The Georgiadis family extracted the six-by-nine-foot, 7,500-pound slab of wall that included Banksy’s work and placed it in storage in 2014. Now, for the first time in over a decade, the public can view the work at Manhattan’s Brookfield Place among the mall’s luxury retailers in anticipation of its live Guernsey’s auction at the venue on May 21.

The day after the work cropped up at the warehouse in 2013, a graffiti artist by the name of OMAR NYC spray-painted his own name next to the heart-shaped wall art and defaced it. But Banksy came back, possibly marking the first time the artist ever returned to alter a completed work. He made additions, according to the family, including the words “is a jealous little girl” next to Omar NYC’s tag.
Hyperallergic has attempted to contact Banksy through the Pest Control Office, which handles the mysterious artist’s press inquiries, for comment.
In the years since the work was put in an art storage unit at an undisclosed location, the Georgiadis-owned warehouse was sold and demolished. And four years ago, Vassilios died from a heart attack.
“The fact that Banksy created this heart-shaped balloon, complete with bandages, was almost a vision of, unfortunately, what was to come,” Arlan Ettinger, who will conduct the auction for Guernsey’s, told Hyperallergic in a joint interview with Anastasios.
Anastasios said Georgiadis family is selling the Banksy wall now because his mother is ready to part ways with what he calls “the last thing left of [Vassilios]” in their possession. A portion of the proceeds from the sale will go to the American Heart Association.
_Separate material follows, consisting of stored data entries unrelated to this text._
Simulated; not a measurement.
{"fragment": "Ir(C2H4)Cp", "formula": "IrC7H9", "abbreviations": {"Cp": "cyclopentadienyl, C5H5"}, "face": "Ir(211)", "about": "Part of a network of reactions for the thermal atomic layer deposition of Ir on itself. The slab was cut from the crystal at rev-vdW-DF2's lattice (a = 3.859 Å), and is 8.5 Å thick, with its lowest 50% of atoms held. It has (111) terraces three atoms wide, between (100) steps. In rev-vdW-DF2's tests of this slab with Cl, CO and an adatom, a finer k-mesh than the energies' moved an energy of adsorption by up to 0.008 eV (0.4%), a wider cell (where the site was the same) by 0.009 eV (0.5%), and more held layers by 0.02 eV (1.2%), where the percentages are of those energies' mean size.", "method": "Plane-wave PAW DFT. rev-vdW-DF2 made the structures and vibrations, from starts that learned potentials proposed, and r²SCAN+rVV10, optB88-vdW and RPBE are single points on those structures. optB88-vdW is close kin to rev-vdW-DF2, so their agreement shows little, and RPBE has no dispersion, so it binds large fragments too weakly. A star marks what is adsorbed. Each fragment is alone in its cell on a clean face, where a film that grows is crowded and rough. Energies are electronic, with no zero-point energy unless they say so. The slab is Ir72, with its lowest 36 atoms held, in a cell of 1.09 nm² by 25 Å, with a dipole correction. Its k-mesh is 2×2 shifted for structures and 3×3 shifted for energies, which are extrapolated from a Gaussian smearing of 0.2 eV. Each energy had a search for lower electronic states. rev-vdW-DF2's also tested for a magnet, and the other methods have spin only where it found one. Free molecules and solids were relaxed in rev-vdW-DF2 too, in cells and meshes of their own, and each method has one cutoff for them and the slab. Atoms count as bonded within 1.22 times the sum of their covalent radii plus 0.1 Å, and hollows of different stacking aren't told apart.", "search": "The learned potential PET-MAD relaxed 112 starts, which were made by docking it at random sites. It then tried 96 changes to the lowest. Another learned potential relaxed 144 more starts. DFT relaxed 5 of the proposed structures.", "known_errors": ["Against 9 binding energies of H, O and small molecules on Ru, Rh and Ir, derived from measurements, the mean absolute error was 0.33 eV (29% of the mean size) in rev-vdW-DF2, 0.49 (43%) in r²SCAN+rVV10, 0.33 (29%) in optB88-vdW and 0.29 (25%) in RPBE. In rev-vdW-DF2, all of them were too strong. RPBE's error is mostly that of NH₃ and two alkanes, which it binds too weakly or not at all. In rev-vdW-DF2, 7 differences between them of over 0.2 eV (0.61 on average) were 25% off, and 100% had the right sign. So rev-vdW-DF2 missed our pass mark (0.2 eV and 25%, with differences under 50% off and 85% right in sign). Trends between faces are barely tested. No measured case had a halogen, a precursor or a large ligand, or was on Mo or a compound.", "In all 26 whole reactions that were checked against tabulated enthalpies (of metal halides, carbonyls and RuO₄), all four methods put the way from the gaseous precursor to the film too far uphill, by a mean 1.6 to 1.9 eV a molecule (47% to 57% of the mean size). Their spread doesn't show this error, and how it's shared among the steps is unknown.", "A random 75 early fragments were searched again, about three times as hard and from another seed. In rev-vdW-DF2 that found a state over 0.1 eV lower (3% of a mean formation energy) in 6 of them, by at most 0.8 eV. The larger ones among them had had about 50 to 65 starts on PET-MAD, where later ones have 112."], "first_starts_that_became_something_else_on_PET-MAD": {"Ir(Cp)* + C2H4*": 3, "Ir(CH2CH)(Cp)* + H*": 3, "IrH(cyclo[CCHCHCHCH])(CH2CH)* + H*": 2, "Ir(cyclo[CCHCHCHCH])(C2H4)* + H*": 2, "others": 4}, "formation_energy_eV": {"reaction": "Ir(solid) + 7 CH4(g) → Ir(C2H4)(Cp)* + 9.5 H2(g)", "rev-vdW-DF2": 4.96, "r²SCAN+rVV10": 5.41, "optB88-vdW": 5.05, "RPBE": 7.56, "range": "2.60 eV, 45% of their mean size (0.45 eV without RPBE)", "signs": "agree"}, "in_rev-vdW-DF2": {"bonded": "Ir to 5 Ir; C to 1 Ir (×4)", "bonds_to_the_slab_Å": {"Ir1–Ir(s)": [2.65, 2.65, 2.73, 2.81, 2.83], "C10–Ir(s)": [2.22], "C12–Ir(s)": [2.19], "C14–Ir(s)": [2.24], "C16–Ir(s)": [2.2]}, "own_bonds_Å": {"Ir1–C2": 2.19, "Ir1–C5": 2.19, "C2–C5": 1.41, "Ir1–C8": 2.14, "C8–C10": 1.48, "C10–C12": 1.44, "C12–C14": 1.49, "C8–C16": 1.49, "C14–C16": 1.43}, "bader_charge_e": 0.03, "bader_charges_e": {"Ir1": 0.24, "C2": -0.1, "C5": -0.09, "C8": -0.08, "C10": -0.09, "C12": -0.09, "C14": -0.09, "C16": -0.09}, "work_function_eV": {"clean": 5.53, "with_it": 4.36}, "d_band_centre_of_the_bonded_atoms_when_clean_eV": -2.1, "largest_move_of_a_slab_atom_Å": 0.18, "wavenumbers_cm-1": "68 93 118 131 147 153 175 228 255 337 359 378 402 450 579 633 673 754 759 773 797 803 856 870 902 922 932 947 952 962 990 1035 1049 1152 1187 1228 1249 1288 1333 1363 1400 1467 2917 3007 3027 3079 3087 3093 3095 3103 3108", "poses_and_their_eV_above_it_on_the_structures_mesh": [["Ir to 5 Ir; C to 1 Ir (×4)", 0.0], ["Ir to 5 Ir; C to 1 Ir (×5)", 0.02], ["Ir to 5 Ir; C to 1 Ir (×3); H to 1 Ir", 0.07], ["Ir to 5 Ir; C to 2 Ir; H to 1 Ir; C to 1 Ir (×3)", 0.13], ["Ir to 5 Ir; C to 2 Ir (×2); H to 1 Ir; C to 1 Ir", 0.19]], "structure_Å": "Ir1 0.00 0.00 0.90; C2 1.25 0.94 2.43; H3 1.73 1.85 2.06; H4 0.67 1.08 3.34; C5 1.81 -0.32 2.11; H6 2.71 -0.37 1.48; H7 1.69 -1.18 2.76; C8 -0.84 -0.99 2.60; H9 -0.45 -0.55 3.53; C10 -2.29 -0.82 2.33; H11 -2.86 0.00 2.76; C12 -2.84 -2.08 1.93; H13 -3.88 -2.37 2.07; C14 -1.74 -3.09 1.95; H15 -1.93 -4.15 2.07; C16 -0.54 -2.43 2.36; H17 0.29 -2.94 2.83; Ir(s) 1.08 -0.85 -1.37; Ir(s) -1.07 0.89 -1.35; Ir(s) 1.37 1.74 -0.69; Ir(s) -2.55 -0.89 0.12; Ir(s) -0.44 -2.70 0.17"}, "run_times": ["a search for a fragment's poses with the learned potential PET-MAD (89 atoms): 1,087 s on 16 vCPUs (Intel Xeon).", "relaxations with a learned potential, and not DFT (89 atoms): 37 s on one shared H100.", "rev-vdW-DF2 relaxation of a slab, 6 runs (72 to 89 atoms): 37 to 367 s each on 16 vCPUs (AMD EPYC, Intel Xeon).", "rev-vdW-DF2 single point on a slab, with a search for lower electronic states, 4 runs (72 to 89 atoms): 23 to 502 s each on 16 vCPUs (AMD EPYC, Intel Xeon).", "r²SCAN+rVV10 single point on a slab, with a search for lower electronic states, 2 runs (72 to 89 atoms): 120 to 560 s each on 16 vCPUs (AMD EPYC, Intel Xeon).", "optB88-vdW single point on a slab, with a search for lower electronic states, 2 runs (72 to 89 atoms): 48 to 95 s each on 16 vCPUs (AMD EPYC).", "RPBE single point on a slab, with a search for lower electronic states, 2 runs (72 to 89 atoms): 37 to 39 s each on 16 vCPUs (AMD EPYC).", "rev-vdW-DF2 force constants of an adsorbate by finite differences in the DFT code, 3 runs (89 atoms): 613 to 723 s each on 16 vCPUs (AMD EPYC)."]}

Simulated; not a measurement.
{"material": "amorphous Pb₂₉Zn₁₇La₁₀Te₄₄ oxide", "nominal_atomic_percent": {"La": 4.02, "O": 59.84, "Pb": 11.65, "Te": 17.67, "Zn": 6.83}, "how_its_cells_were_made": "The learned potential PET-MAD-S 1.6 cooled 6 melts of about 102 atoms (starting temperature 3600 to 4200 K) at 79 to 92 K/ps, with its pressure corrected to DFT's, to 45% of their starting temperature, and then to 300 K in a few ps. VASP, in r²SCAN+rVV10 without spin, then relaxed each glass's atoms and volume at 0 K. Springs kept the hot anions from pairing. So fast a quench leaves more disorder than a real glass has, and the composition may really crystallise or unmix.", "cell": "Number 5 of 6. One cell's values scatter about the glass's.", "atoms_in_the_cell": {"La": 4, "O": 61, "Pb": 12, "Te": 18, "Zn": 7}, "structure": {"method": "A learned potential's quench, last relaxed in r²SCAN+rVV10 by our DFT code.", "cubic_cell_side_angstrom": 12.011, "positions_angstrom": {"La": [[2.46, 2.22, 10.79], [2.46, 9.69, 10.51], [2.43, 0.37, 7.35], [7.54, 6.99, 5.71]], "O": [[1.21, 6.05, 3.21], [7.95, 1.74, 8.74], [1.46, 4.49, 6.32], [11.8, 3.67, 4.43], [7.24, 11.34, 3.97], [0.03, 11.58, 7.25], [2.98, 3.83, 0.44], [0.59, 7.56, 8.56], [6.3, 2.87, 0.67], [1.24, 2.02, 8.71], [10.07, 10.2, 4.87], [2.88, 11.42, 5.16], [0.36, 5.88, 0.35], [11.5, 1.54, 2.67], [3.4, 2.55, 6.12], [1.59, 0.07, 11.82], [3.75, 7.52, 5.88], [0.2, 2.69, 11.69], [5.89, 5.04, 5.24], [0.62, 9.25, 0.61], [6.51, 7.52, 7.78], [4.86, 9.92, 4.53], [1.95, 10.07, 8.22], [7.41, 8.29, 11.46], [10.42, 5.57, 2.48], [10.89, 7.75, 10.87], [3.74, 7.77, 8.74], [7.51, 0.65, 11.31], [3.52, 11.75, 9.67], [0.1, 10.08, 10.07], [10.09, 1.32, 5.06], [8.96, 4.92, 5.89], [7.2, 9.5, 6.27], [0.96, 1.66, 5.8], [6.72, 5.65, 10.2], [4.97, 0.16, 7.34], [0.72, 9.02, 6.14], [11.32, 8.01, 3.7], [6.27, 10.12, 9.09], [5.67, 5.01, 2.4], [8.98, 5.87, 11.62], [10.34, 2.55, 7.58], [9.31, 11.08, 2.07], [9.11, 5.4, 8.62], [4.61, 8.27, 11.36], [8.82, 3.0, 11.73], [1.8, 4.98, 9.5], [10.55, 1.01, 10.01], [3.89, 1.11, 0.48], [4.38, 2.2, 9.15], [8.2, 8.34, 3.75], [3.59, 10.31, 0.64], [4.48, 0.11, 2.81], [4.13, 5.29, 7.79], [6.29, 9.14, 1.66], [10.0, 8.39, 1.24], [8.9, 0.02, 7.06], [5.84, 7.33, 3.84], [9.87, 7.34, 6.64], [1.93, 7.32, 10.88], [8.29, 1.69, 2.66]], "Pb": [[4.4, 6.1, 10.32], [11.82, 11.71, 4.8], [8.79, 11.65, 9.58], [10.55, 3.33, 10.21], [11.37, 0.66, 0.25], [1.86, 7.4, 1.23], [7.66, 7.27, 1.77], [0.93, 3.96, 1.45], [7.96, 3.92, 1.82], [2.49, 9.0, 4.63], [4.38, 2.91, 1.9], [5.21, 3.48, 7.09]], "Te": [[7.69, 11.97, 2.2], [7.16, 2.46, 10.99], [4.69, 11.78, 4.64], [5.21, 0.44, 9.17], [5.95, 9.48, 11.82], [5.74, 9.22, 7.52], [8.2, 6.73, 10.12], [4.82, 5.77, 3.9], [2.81, 11.83, 1.35], [11.5, 6.12, 3.92], [10.95, 9.4, 11.76], [2.93, 6.72, 7.4], [1.82, 3.13, 5.06], [8.69, 1.89, 6.96], [0.13, 9.6, 8.02], [0.49, 6.36, 10.11], [10.24, 5.51, 7.12], [10.38, 2.6, 3.71]], "Zn": [[6.49, 9.34, 3.71], [8.42, 10.85, 5.57], [10.52, 6.51, 0.69], [10.91, 8.61, 5.55], [9.77, 9.33, 3.04], [1.49, 3.77, 8.06], [11.52, 1.09, 8.3]]}}, "density": {"method": "The volume that VASP's r²SCAN+rVV10 gave after the learned potential's quench.", "known_error": "It was 4% from the measured density (root mean square) in 45 oxide glasses and dense films.", "g_per_cm3": 6.49}, "thermal_conductivity": {"method": "Calculated by the harmonic theory of Allen and Feldman, in r²SCAN+rVV10 without spin, by our plane-wave PAW DFT code. That relaxed the cell's atoms again at its volume, to 0.003 eV/Å, and found its force constants by perturbation theory, at 500 eV and Γ. They were interpolated to 4×4×4 wavevectors, with the long-ranged forces of the Born charges. A mode's diffusivity sums its couplings to the others by the heat flux, and we gave that sum's delta function a Gaussian's standard deviation of 0.74 meV, which is four spacings of the lower half of the modes. The modes have Bose–Einstein statistics, and the structure is frozen at every temperature. Anharmonicity, the long free paths of sound waves, any electrons' heat and a film's interfaces are left out.", "known_error": "It usually reads low, and it failed its check on films. For about 55 bulk oxide glasses at room temperature, it gave a median 0.8 of the measured value, and 0.65 to 1.1 for eight in ten. About a quarter of those were measured as diffusivities, which we multiplied by our own heat capacities. For 19 oxide and nitride films the median was 0.8 too, but that range was 0.5 to 1.6, and it predicted the changes between one laboratory's films no better than assuming none. In–Zn and In–Ga–Zn oxides read 0.45 to 0.75, and no oxide of Hf or Zr could be checked. Other temperatures are nearly unchecked, and the cold values can be much lower still, as Si₃N₄'s was at 100 K.", "at_300_k_w_per_m_k": 0.416, "along_x_y_and_z_at_300_k_w_per_m_k": [0.353, 0.412, 0.482], "by_temperature_w_per_m_k": {"100 K": 0.26, "150 K": 0.323, "200 K": 0.366, "250 K": 0.395, "300 K": 0.416, "400 K": 0.441, "500 K": 0.455, "600 K": 0.463}}, "dielectric_response": {"method": "Perturbation theory in r²SCAN+rVV10 by our DFT code, on a shifted 2×2×2 mesh, with the ions' part from the harmonic modes at Γ. One soft mode can dominate that part in a cell.", "known_error": "These weren't themselves checked against measurements. In 356 oxide cells both constants were a median 2% above those of a method in VASP, whose static constant erred by about 25% against measured oxides. That one was 1.6 to 1.8 times too high for five of nine films with much La or Zr, and only 0.4 to 0.6 of the four highest measured constants, those of Nb₂O₅, SrTa₂O₆, LaLuO₃ and a bismuth borate.", "electronic_dielectric_constant": 4.52, "static_dielectric_constant": 23.5, "mean_born_charges_e": {"La": 4.09, "O": -2.21, "Pb": 3.01, "Te": 3.71, "Zn": 2.27}}, "run_times": ["r²SCAN+rVV10 relaxation, perturbation theory with a field and Allen–Feldman sums in our DFT code (102 atoms): 839 s on 16 vCPUs (AMD EPYC)."]}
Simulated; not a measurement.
{"formula": "Pd3Au2Sn2", "space_group": "R-3m", "property": "optical response and colour of a metal", "method": {"name": "r²SCAN", "program": "dft", "known_error": "In our tests on 21 metals, its reflectance near 633 nm missed the measured one by 4 percentage points in the median, but by 19 to 28 in copper, TiN and AuAl₂, and in an earlier test by 38 in VN."}, "notes": ["The spectrum is that of independent particles, without local fields or spin–orbit coupling. The free electrons' damping isn't calculated, but taken as 0.1 eV. The transitions between bands are smeared by 0.1 eV, and their lifetimes, which would smooth peaks and dips, are left out.", "A reflectance is a flat surface's at normal incidence, and the colour is that of its mirror reflection in daylight. They and ε are means over polarisations. The film is free-standing and has that mean ε, and the sunlight is AM1.5G. The sphere is far smaller than the wavelength, and a value for a range is a mean over photon energy. The dip is the lowest clear local minimum from 390 to 750 nm, and its place is only rough.", "r²SCAN puts the filled d bands of Au too high, so any transitions from them begin too low, in a true metal by some tenths of an eV.", "The lowest plasmon is taken as the first energy at which ε₁ rises through zero with an ε₂ under 2, or under 5 if that zero is sharp. The strongest peak of energy loss can lie far higher. Over 8 eV ε₁ often grazes zero, so the plasmon can be many eV wide, and another zero could have counted. Its energy hasn't been tested against measurement."], "values": {"unscreened_plasma_energy_of_free_electrons_eV": 6.49, "least_unscreened_plasma_energy_over_polarisations_eV": 5.24, "polarisation_of_plasmon_and_onset": "across c", "lowest_plasmon_eV": 11.84, "interband_onset_eV": null, "reflectance_percent": {"450 nm": 52, "550 nm": 56, "633 nm": 54, "650 nm": 55}, "permittivity_at_633_nm": {"ε1": -2.8, "ε2": 13}, "dip_in_reflectance": {"wavelength_nm": 610, "reflectance_percent": 53}, "interband_ε2": {"0.5 eV": 75, "0.75 eV": 37, "1 eV": 15, "1.25 eV": 9.8, "1.5 eV": 9.7, "2 eV": 13, "3 eV": 8.3, "5 eV": 8.0}, "plasmonic_quality_−ε1/ε2_at_633_nm": 0.22, "colour_CIELAB": {"L*": 79, "a*": -3, "b*": 3, "C*": 4}, "sunlight_absorbed_by_an_opaque_piece_percent": 33, "daylight_through_a_10_nm_film_percent": 29, "width_of_hyperbolic_range_eV": 0.0, "absorption_of_a_small_sphere_in_water_um2_per_um3": {"400 to 700 nm": 23, "700 to 1350 nm": 5.7}, "mean_interband_ε2_from_800_to_2500_nm": 26}, "structure": {"cell": {"a": 4.53, "c": 21.079}, "sites": [["Pd", "3a", 0, 0, 0], ["Pd", "6c", 0, 0, 0.2699], ["Au", "6c", 0, 0, 0.1356], ["Sn", "6c", 0, 0, 0.4021]], "relaxed_in": "r²SCAN", "starting_structure": "a calculated one from the Alexandria database"}, "ground_state": {"method": "r²SCAN", "program": "dft", "energy_above_hull_meV_per_atom": 65, "magnetic_order": "none"}, "notes_on_the_results": {"notes": ["The free electrons' plasma energy is 6.49 eV (7.0 across c and 5.2 along c). The plasmon is given for light polarised across c, where the crystal conducts best. That polarisation's ε₁ first rises through zero at 4.20 eV, but with an ε₂ of 6.3 that is too damped to count as a plasmon. The lowest zero that is sharp, or has little loss, is the plasmon at 11.84 eV.", "Up to 8 eV, the mean ε₂ of the transitions between bands has local peaks of 15 at 2.2 eV and 8.2 at 4.9 eV. For light polarised across c, the ε₂ of the transitions between bands is already over 1 at 0.3 eV, the lowest energy that is looked at, so no onset is given. A clear window, in which it stays under 1 just above the plasmon, is looked for only where the plasmon lies under 5 eV.", "At 633 nm, by axis, ε is −5.8 + 11i across c and 3.1 + 16i along c. Depending on the polarisation, it reflects 57% across c and 48% along c, a contrast of 10 points by the unrounded values.", "The absorption of a small sphere of it in water has no strong, clear peak between 0.5 and 5 eV, but rises to 55 μm² per μm³ by 5 eV. The sphere's plasmon needs ε₁ near −3.5 and a small ε₂.", "From 3.42 eV to 4.20 eV, ε₁ is negative for one polarisation and positive for another, and that is the widest of several such stretches. But to count as hyperbolic it has to be larger in size than ε₂ in both, and no such range is 0.05 eV wide. Within that stretch it comes nearest at 3.75 eV, where ε is −1.1 + 6.5i across c and 1.3 + 8.1i along c.", "The remaining notes are on the crystal's structure and ground state.", "The crystal's relaxation began in space group C2/m with 7 atoms in the primitive cell, and ended within 0.03 Å of the higher symmetry of space group R-3m."]}, "run_times": {"this_property": ["r²SCAN single point with independent-particle optics (7 atoms, 500 k-points, 115 bands, k·p interpolation between the k-points): 2.6 min on 4 vCPUs (Intel Xeon)."]}}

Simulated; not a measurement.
{"formula": "C15H10N2OS", "space_group": "P-1", "property": "orbital make-up of the electronic states", "method": {"name": "r²SCAN+rVV10, with Löwdin's projections of the states", "program": "our DFT code", "known_error": "In our tests on 61 crystals, our DFT code and VASP agreed within 0.05 eV on a centre and 1 point on a share nine times in ten, but another choice of orbitals often changes a share by 10 to 60% of itself, and typically moves a centre by 0.1 eV, or by 0.3 for an early metal's d and 0.7 for a metal's p."}, "notes": ["Our DFT code projects the states on free atoms' orbitals, made orthogonal by Löwdin's method, and our own script averages over energy, so counts and shares are approximate.", "A shell's centre is the mean energy of the middle 80% of its filled states, over all its element's atoms, and its marks are the means around their 10% and 90% points. Its count includes its share of the bonds, so a formally empty shell has one too.", "What a shell has below the lowest energy that is counted, as in the 2s bands of N, O and F, is left out, so its count can be short.", "Energies are from the valence-band top, and states are counted down to −12 eV. A shell may have gaps between its marks, so its centre is a mean and needn't be a level. Weight in a distant band can pull a mark far out, and the centre too.", "The shares of the highest filled and the lowest empty state are means over any states that are degenerate with them. Those within 0.3 eV can differ, since a flatter band nearby can outweigh that state.", "The rest of the states lies in shells that aren't named, such as most elements' outer s, or in no orbital, as between the atoms.", "The remaining notes are on the crystal's structure and ground state.", "In a crystal of molecules, the gap in r²SCAN+rVV10 was typically 35 to 45% narrower than by G₀W₀ in our tests."], "values": {"filled_shells": {"C 2p": {"electrons_per_atom": 2.7, "centre_eV": -4.95, "lower_mark_eV": -9.5, "upper_mark_eV": -1.0}, "H 1s": {"electrons_per_atom": 0.7, "centre_eV": -5.76, "lower_mark_eV": -9.8, "upper_mark_eV": -2.8}, "O 2p": {"electrons_per_atom": 4.2, "centre_eV": -4.62, "lower_mark_eV": -8.6, "upper_mark_eV": -1.1}, "N 2p": {"electrons_per_atom": 3.5, "centre_eV": -3.94, "lower_mark_eV": -7.6, "upper_mark_eV": -1.9}, "S 3p": {"electrons_per_atom": 3.7, "centre_eV": -4.03, "lower_mark_eV": -7.7, "upper_mark_eV": -1.5}}, "shares_within_0.3_eV_of_the_valence_band_top_percent": {"C 2p": 61, "O 2p": 21, "S 3p": 11, "N 2p": 5, "H 1s": 1, "the rest": 2}, "shares_within_0.3_eV_of_the_conduction_band_bottom_percent": {"C 2p": 50, "N 2p": 34, "S 3p": 13, "the rest": 3}, "shares_of_the_highest_filled_state_percent": {"C 2p": 62, "O 2p": 23, "S 3p": 9, "N 2p": 4, "H 1s": 1, "the rest": 1}, "shares_of_the_lowest_empty_state_percent": {"C 2p": 51, "N 2p": 33, "S 3p": 13, "the rest": 3}}, "structure": {"cell": {"a": 6.918, "b": 8.07, "c": 11.406, "alpha": 87.11, "beta": 77.39, "gamma": 72.16}, "sites": [["C", "2i", 0.0279, 0.2391, 0.4673], ["C", "2i", 0.0494, 0.5453, 0.6831], ["C", "2i", 0.0886, 0.3544, 0.3838], ["C", "2i", 0.1236, 0.0888, 0.8055], ["C", "2i", 0.1122, 0.7732, 0.0408], ["C", "2i", 0.1709, 0.7766, 0.5168], ["C", "2i", 0.1983, 0.6668, 0.9375], ["C", "2i", 0.235, 0.8495, 0.0914], ["C", "2i", 0.2497, 0.5588, 0.6671], ["C", "2i", 0.3194, 0.0381, 0.725], ["C", "2i", 0.3094, 0.6755, 0.5833], ["C", "2i", 0.4063, 0.6401, 0.8857], ["C", "2i", 0.4005, 0.4453, 0.7367], ["C", "2i", 0.4444, 0.8213, 0.0384], ["C", "2i", 0.4728, 0.2814, 0.0641], ["H", "2i", 0.0004, 0.4556, 0.7485], ["H", "2i", 0.137, 0.1602, 0.5183], ["H", "2i", 0.1005, 0.6099, 0.9016], ["H", "2i", 0.2436, 0.3663, 0.3692], ["H", "2i", 0.2193, 0.8679, 0.453], ["H", "2i", 0.3219, 0.3775, 0.8077], ["H", "2i", 0.3105, 0.3064, 0.1077], ["H", "2i", 0.4641, 0.6884, 0.5703], ["H", "2i", 0.4579, 0.1236, 0.9241], ["H", "2i", 0.4759, 0.6518, 0.3225], ["O", "2i", 0.4891, 0.462, 0.2124], ["N", "2i", 0.0903, 0.1893, 0.8991], ["N", "2i", 0.4805, 0.0036, 0.6599], ["S", "2i", 0.0868, 0.9704, 0.218]], "relaxed_in": "r²SCAN+rVV10", "starting_structure": "a measured one from the Crystallography Open Database"}, "ground_state": {"method": "r²SCAN+rVV10", "program": "our DFT code", "energy_above_hull_meV_per_atom": 271, "magnetic_order": "none"}, "notes_on_the_results": {"notes": ["The remaining notes are on the crystal's structure and ground state.", "Its volume ends 7% smaller than in the measured structure from which it began. The calculation leaves out thermal and zero-point expansion."]}, "run_times": {"this_property": ["Our DFT code, r²SCAN+rVV10 single point with density of states (58 atoms, 48 k-points, 360-point k-mesh for the density of states): 4.7 min on 16 vCPUs (Intel Xeon)."]}}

If the wall sells for under $1 million, the family will donate 10% of the proceeds, and if it sells for over $1 million, they will give 40% of the sale.
“Being that he always gave to the community, we wanted to give something back ourselves,” Anastasios said.

Ettinger, who is the president of Guernsey’s, pointed to recent multi-million Banksy sales when Hyperallergic asked how much the work is expected to sell for.
While Ettinger doesn’t think it’s likely the wall mural will sell for as much as the $25.4 million painting “Love is a Bin,” which broke the artist’s records in a 2021 Sotheby’s sale, he speculates the work’s dimensions will influence the price.
“Our research indicates this is the largest Banksy, by far, ever sold,” Ettinger said. “And in the art world, size does count.”
At Brookfield Place’s Winter Garden on Wednesday afternoon, April 30, the plexiglass covering the wall reflected the incoming sunlight such that Banksy’s graffiti was barely visible. Still, a few passersby noticed a big red sign with the famous artist’s name.
Cary and Elisa Speigel saw the rectangular wall while strolling through Brookfield Place.
“I said, ‘What’s so special that they had it cut out the entire section of wall?’” Cary, an architect, told Hyperallergic. The New York City locals marveled at the steel frame holding the brick wall upright.
A security guard pacing around the work said that some visitors had gone past the protective rope to take photos with it.
One woman who asked to be identified as Peggy told Hyperallergic that the work evoked something more personal. She is a Banksy fan, she said, and she’s seen his work in museums. She added that she was formerly a sex worker and the bandaged-heart design reminded her of how she has supported herself through difficult times.
“He’s trying to say something — he’s not just doing art for nonsense,” Peggy said.